Columbia College has owned the 11-story one-time headquarters of Johnson Publishing Company since 2010. I got a tour of the place in 2013 when I wrote an architecture photoblog for WBEZ.
What I said then:
"Behind
pioneering black architect John Moutoussamy's four walls were offices
designed with an exuberant, high-style and fearless mix of a color,
texture, art, contemporary furnishings and pattern. Created by interior
designers William Raiser/Arthur Elrod, the offices embodied an Afrocentric modernism that was well-turned, avant garde and quite hip--a
perfect match for publisher John H. Johnson's groundbreaking magazines.. [and] those
stunning, original interiors remain in the empty old building--virtually
unchanged since the tower's 1972 opening."
"The colors of the '70s are still there--and boldly so:
rusts, reds, harvest golds, deep browns."
I didn't have much time to shoot during my visit, but I got what I could. My favorite of the bunch is the above photo of the JPC's so-funky-it-is-almost-undescribable test kitchen.
I have no idea what Columbia now intends to do with this building or those mind-blowing interiors. The college originally bought the structure to convert it into a library and a historic center that would remember and honor John H. and Eunice Johnson's incredible contribution to culture and society.
But that was under a previous university president. Plans seem a bit mothballed now and the university won't return phone calls on the matter. There is a pop-up gallery that ends this week in the building's lobby. So at least that's something. But still..

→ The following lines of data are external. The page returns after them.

Calculated properties

With DFT-r2SCAN, we obtain for the (013) surface of Pt2GaSi (space group P21/m) a work function of 4.7 eV.
Calculations on Na4PtO5 (space group I4/m) with DFT-r2SCAN yield a mass that the first step gives off as O2 of 4.4 %.
Calculations on FeB$_2$ (space group P2$_1$/m, #11) with DFT-r2SCAN yield a shear modulus of 250 GPa and a Young's modulus of 597 GPa.
Calculations on Co$_3$AlB (space group Pm$\bar{3}$m, #221) with DFT-r2SCAN yield a volume of 11 Å³ per atom.
Calculations on Ti$_4$C$_3$Sb (space group P6$_3$/mmc, #194) with DFT-r2SCAN yield a volume of 12 Å³ per atom.
Calculations on LiMg$_2$InTe$_4$ (space group I$\bar{4}$2m, #121) with r²SCAN+rVV10 yield a net moment of 0.0 μB per atom.
With DFT-r2SCAN, we obtain for Ba$_2$LuHfHO$_5$ (space group P4/mmm, #123) a volume of 15 Å³ per atom.
With DFT-r2SCAN, we obtain for the (110) surface of ZnBeS2 (space group I-42d) a surface energy of 0.6 J/m².
With DFT-r2SCAN, we obtain for Cr$_5$C$_4$ (space group I4/m, #87) a largest atomic moment of 2.08 μB, a magnetisation of 0.43 T, a size of the spin polarisation at Fermi level of 47 % and a lead of parallel spins over the best other order of -44 meV per magnetic atom.
With DFT-r2SCAN, we obtain for Ba$_4$ZnInNb$_2$O$_{12}$ (001) (space group P4/mmm, #123) a surface energy of 1.0 J/m².
With DFT-HSE06, we obtain for ordered CaHg$_{0.5}$Cd$_{0.5}$Mo$_2$O$_8$ (space group P$\bar{4}$, #81) a computed band gap of 3.5 eV.
With DFT-r2SCAN, we obtain for ZrTaN (space group P3m1, #156) a computed band gap of 0.0 eV.
With BEEF-vdW, on RPBE's structures, we obtain for Rh$_2$Bi (100) (space group Pnma, #62) (slab: large) an adsorption energy of OH by BEEF-vdW of 0.21 eV, an adsorption energy of OOH by BEEF-vdW of 3.12 eV and an adsorption energy of OH less that of OOH by BEEF-vdW of -2.91 eV.
With r²SCAN+rVV10, we obtain for Mg$_2$Tc(BF$_4$)$_6$ (space group R$\bar{3}$, #148) an energy of formation of -3.1 eV per atom.
Calculations on Li$_3$Mn$_2$Al$_3$O$_8$ (space group R$\bar{3}$m, #166) with r²SCAN+U yield a volume of 9 Å³ per atom.
Calculations on ordered Ga$_{0.25}$Al$_{0.75}$Sb (space group Pmn2$_1$, #31) with r²SCAN+rVV10 yield a volume of 29 Å³ per atom.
crystal & space group & system & theory & remark & result \\
\hline
ferroelectric lithium niobate & R3c & point defect Niᵢ & DD-RSH-CAM & a further charge may be stable; a lower state may be missing; this method missed its lab check & highest stable charge 4 e; lowest stable charge 0.00 e \\
amorphous InGaZnO4 & - & Ga atom (neighbours O at 1.91, 1.93, 2.05, 2.07 and 2.13 Å; H at 1.62 Å; nearest metal In at 2.97 Å; 1.62 Å from the defect) at an O vacancy holding one H (charge -1; as H on metal; the missing O was bonded to 3 In and 1 Ga; nearest metals In at 1.6 Å, In at 1.8 Å, In at 2.2 Å, Zn at 3.5 Å and Ga at 3.6 Å) & r²SCAN & such values missed their lab check; a learned potential made the glass; metals trap two of the electrons, and in HSE06 such forms are almost never as stable as charge +1; the sign means little, as η is near 1 & quadrupole coupling C_Q of ⁷¹Ga 19.2 MHz; field-gradient asymmetry η 0.97 \\
monoclinic ZrO₂ (P21/c) alloyed with La and W at 6.25% and 3.12% of the metal sites, respectively & - & cell and ions relaxed to zero stress, single Zr₂₉La₂WO₆₄ SQS cell & HSE & not checked against measurements & shortest edge of the pseudocubic cell 5.191 Å; middle edge of the pseudocubic cell 5.199 Å; longest edge of the pseudocubic cell 5.396 Å \\
one Y atom on free-standing pristine monolayer 1T-PtS2 & - & at its deepest site & r2SCAN+rVV10 & - & distance from the sheet's mid-plane 0.82 Å; Bader charge of Y 1.96 e; Hirshfeld moment of Y 0.01 μB; net spin moment 1 μB; shortest Y-S distance 2.58 Å; shortest Y-Pt distance 2.62 Å \\
O_i in a-In-Ga-O (In:Ga = 1:2) & - & mean over sites, Fermi level at the conduction band minimum, against ½O₂ & HSE06 (relaxed in HSE06) & a learned potential made the glass; not checked against measurements, and a related check on crystals missed & formation energy (charge 0) 1.03 eV; formation energy (charge -1) 0.18 eV; formation energy (charge -2) -1.45 eV \\
electron-attachment-induced fragmentation of vapor-phase TaF₃(NH₂) into TaF₂(NH₂)⁻ and neutral F & - & - & B2GP-PLYP-D3(BJ)//ωB97X-D3(BJ) & not checked against measurements & thermochemical threshold energy at 0 K 5.16 eV \\
single F atom on a pristine freestanding h-BN monolayer & - & - & RPBE-D3(0) on r2SCAN+rVV10 geometries & barely checked against measurements & binding energy (at its deepest site, against the free atom, positive if bound) 1.80 eV; energy relative to ½ F2 (at its deepest site) -0.82 eV \\
adsorbed CH₃CH on Si-terminated C54-TiSi₂(111) & - & - & RPBE//rev-vdW-DF2 & the same calculation in rev-vdW-DF2 missed its lab check & formation energy (against CH4(g) and H2(g)) 2.21 eV \\
gas-phase ion-pair formation e⁻ + SnCl3(acac) → SnCl2(acac)⁺ + Cl⁻ + e⁻ & - & acac: acetylacetonato & B2GP-PLYP-D3(BJ)//ωB97X-D3(BJ) & not checked against measurements & thermochemical threshold energy at 0 K 6.55 eV \\
clean Ru(0001) surface & - & band of the in-plane vibration of H bonded to three Ru (2 modes per cell) at the reacting site before the step F* + H* → HF (earlier: HF dissociates at a bond to H), supercell cross-section 1.0 nm² & r2SCAN+rVV10 & not checked against measurements & infrared intensity (per cell, field normal to the surface) 0.0 km/mol \\
dissociation of adsorbed CH₂CHC into adsorbed CH₂CC and H on Ir(211) & - & - & rev-vdW-DF2 & this method missed its lab check & activation barrier from the adsorbed reactant 0.42 eV \\
electron-impact fragmentation of FeCl(CO)₄ gas into the anion FeCl(CO)₃⁻ and the cation CO⁺ & - & - & r2SCAN-D4//ωB97X-D3(BJ) & not checked against measurements; the double hybrid and the other functionals disagree & thermochemical threshold energy at 0 K 12.11 eV \\
clean Cu(111) surface & - & reaction C2H5S* + H2O → EtSH + OH* at a full inhibitor layer of ethanethiol (bound by EtSH → C2H5S* + ½ H2; 6.1 per nm²), A = 1.48 nm², P = 10 Pa & transition-state theory on rev-vdW-DF2//r2SCAN+rVV10 & r2SCAN+rVV10 missed its lab check on layers' densities and losses; a lower path may exist & Arrhenius activation energy of the reaction from the adsorbed state (250 °C) 0.88 eV; log10 of the rate constant of the reaction from the adsorbed state in s⁻¹ (250 °C) 0.7; log10 of the reverse rate constant in s⁻¹ (250 °C) 12.8; log10 of the reaction probability per collision (250 °C) -14.9 \\
amorphous In-Ga-Zn-O (In:Ga:Zn = 2:1:3) & - & Zn atom (neighbours O at 1.90, 1.95 and 1.96 Å; nearest metal Ga at 2.88 Å; 1.91 Å from the defect) at an O vacancy (charge +1; the missing O was bonded to 1 Ga and 3 Zn; nearest metals Ga at 1.8 Å, Zn at 1.9 Å, Zn at 2.4 Å, Zn at 2.4 Å and Zn at 3.3 Å) & r²SCAN & not checked against measurements; a learned potential made the glass; it may ionize in a larger cell; the isotropic part lacks core polarization; this form is never the stable one in HSE06 & isotropic ⁶⁷Zn hyperfine coupling 129 MHz; principal ⁶⁷Zn hyperfine value (smallest in size) 120 MHz; principal ⁶⁷Zn hyperfine value (middle in size) 121 MHz; principal ⁶⁷Zn hyperfine value (largest in size) 145 MHz \\
reaction H2* + Br* → HBr* + H* on Si-terminated TiSi(210) (axes b < c < a) & - & - & harmonic transition-state theory on RPBE//rev-vdW-DF2 & - & log10 of the forward rate constant in s⁻¹ (200 °C, per site at unit coverages) -1.8; log10 of the forward rate constant in s⁻¹ (300 °C, per site at unit coverages) 0.8; log10 of the forward rate constant in s⁻¹ (400 °C, per site at unit coverages) 2.7; log10 of the backward rate constant in s⁻¹ (300 °C, per site at unit coverages) 10.7 \\
BaIn2 & Imma & r2SCAN structure, axes a < b < c & HSE06 + Boltzmann transport with a constant mean free path & not checked against measurements & transverse orbital magnetoresistance Δρ/ρ (averaged over three axes, with field times mean free path at 100 T nm) 4.4 %; transverse orbital magnetoresistance Δρ/ρ (averaged over three axes, with field times mean free path at 1000 T nm) 160 %; longitudinal orbital magnetoresistance Δρ/ρ (averaged over three axes, with field times mean free path at 100 T nm) 1.9 %; longitudinal orbital magnetoresistance Δρ/ρ (averaged over three axes, with field times mean free path at 1000 T nm) 28 % \\
La substituting for Hf paired with an O vacancy at the 180° domain wall on (010) in polar orthorhombic (Pca2₁) Hf₀.₅Zr₀.₅O₂ & - & opposite sign of tetragonal distortion in the two domains, no polar-layer offset, local Pbca structure, cations layered along [001], defect of charge +1 at fractional coordinates (0, 0, 0) and (0.25, -0.25, -0.25) of the paraelectric parent, 3-coordinated oxygen site, wall area 53 Å² per defect, oxygen crosses the cation plane as the wall moves & r2SCAN on r2SCAN+rVV10 geometries & not checked against measurements & barrier for the same area of wall without the defect 0.774 eV \\
beta-silicon nitride & P6₃/m & (B_Si + C_N) complex, charge state +1, C1 symmetry & PBEsol at r2SCAN's lattice & - & mean distance from B to 3 N neighbours (for the defect's B) 1.488 Å; bond length C-N (at the defect) 1.528 Å \\
gaseous Sn(iPr) & - & name: isopropyltin & binary-encounter-Bethe (BEB) theory on Hartree-Fock orbitals with an ωB97M-V threshold & not checked against measurements & total electron-impact ionization cross section at 50 eV 13.0 Å²; total electron-impact ionization cross section at 70 eV 13.1 Å²; total electron-impact ionization cross section at 100 eV 12.3 Å²; total electron-impact ionization cross section at 200 eV 9.21 Å²; total electron-impact ionization cross section at 500 eV 5.19 Å²; total electron-impact ionization cross section at 1000 eV 3.09 Å² \\
otherwise H-covered 4H-SiC(0001̄) & - & reaction Cl* + H* → HCl(g) (recombinative desorption) at two neighbouring top atoms (C-Cl and C-H), periodic surface cell, 0.98 nm² & r2SCAN+rVV10 & not checked against measurements; its electronic state is in doubt & reaction energy (to the adsorbed products, before desorption) 3.29 eV; desorption energy of the gaseous product 0.17 eV \\
freestanding HfO₂ membrane with (101) faces and 8 cation layers, derived from the monoclinic P21/c polymorph & - & H₂O uptake: 2 per 41 Å² per face & one-shot HSE06 on r2SCAN+rVV10 orbitals and geometries & the same calculation in r2SCAN+rVV10 missed its lab check & surface energy (mean of both faces, relative to the crystal and free H2O at 0 K) 0.32 J/m2; energy change from the bare film (per H2O taken up, negative if favorable) -1.770 eV \\
single-silanol-terminated (101) surface of α-cristobalite SiO₂ with a hydroxyl density of 4.9 nm⁻² & - & etch step (*O)2SiF2 + CH3F(g) → (*O)SiF3 + *OCH3 (CH3F breaking the Si-O back bond; once the site has reacted with 1 HF), supercell cross-section 1.63 nm² & rev-vdW-DF2//r2SCAN+rVV10 & r2SCAN+rVV10 missed its lab check on barriers & activation barrier (from the adsorbed state) 2.47 eV; transition-state energy (relative to the separated reactants) 2.04 eV; reverse barrier 2.28 eV \\
a-Al₂O₃ (7.2 OH/nm²) & - & reaction Mo(CO)6 → Mo(CO)5* + CO at a full inhibitor layer of (dimethylamino)dimethyl(octyl)silane (bound by SiMe2(nOct)(NMe2) + H* → SiC10H23* + C2H7N; 2.7 per nm²), less one molecule per cell,, simulation cell cross-section 1.11 nm² & optB88-vdW//r2SCAN+rVV10 & not checked against measurements; an unconfirmed saddle; one patch of a glass that a learned potential made; the slab has a lower form & transition-state energy (relative to the separated reactants) 1.01 eV; activation barrier (from the adsorbed state) 1.76 eV \\
the reaction Mo((CH3)3CN)2Cl2* + B* → Mo((CH3)3CN)2Cl* + BCl* on Mo(110) & - & - & r2SCAN+rVV10//rev-vdW-DF2 & the same calculation in rev-vdW-DF2 missed its lab check; the barrier may be far too high, as the path may not begin at the reactant's lowest pose & activation barrier from the separately adsorbed reactants 1.09 eV \\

Which brings me to Chicago photographer Barbara Karant. She's spent the last couple of years documenting those wild interiors and bringing them renewed notice recently. She appeared on my Architecture360 podcast on Rivet Radio to talk about the project. She also brought along some of her images (dig that crazy wallpaper and floor covering).
Karant hopes to do a book with her images--and I hope does. Photos like hers are the only way most people will see this one-of-a-kind spaces. Columbia--which bought the building with such fanfare in 2010--rarely lets the public inside there.
Which is a shame. A tour of that building could have been a high-point of the Chicago Architecture Biennial going on now, or the Chicago Architecture Foundation's yearly Open House Chicago, which happened last month.
Such exposure could've only helped their cause.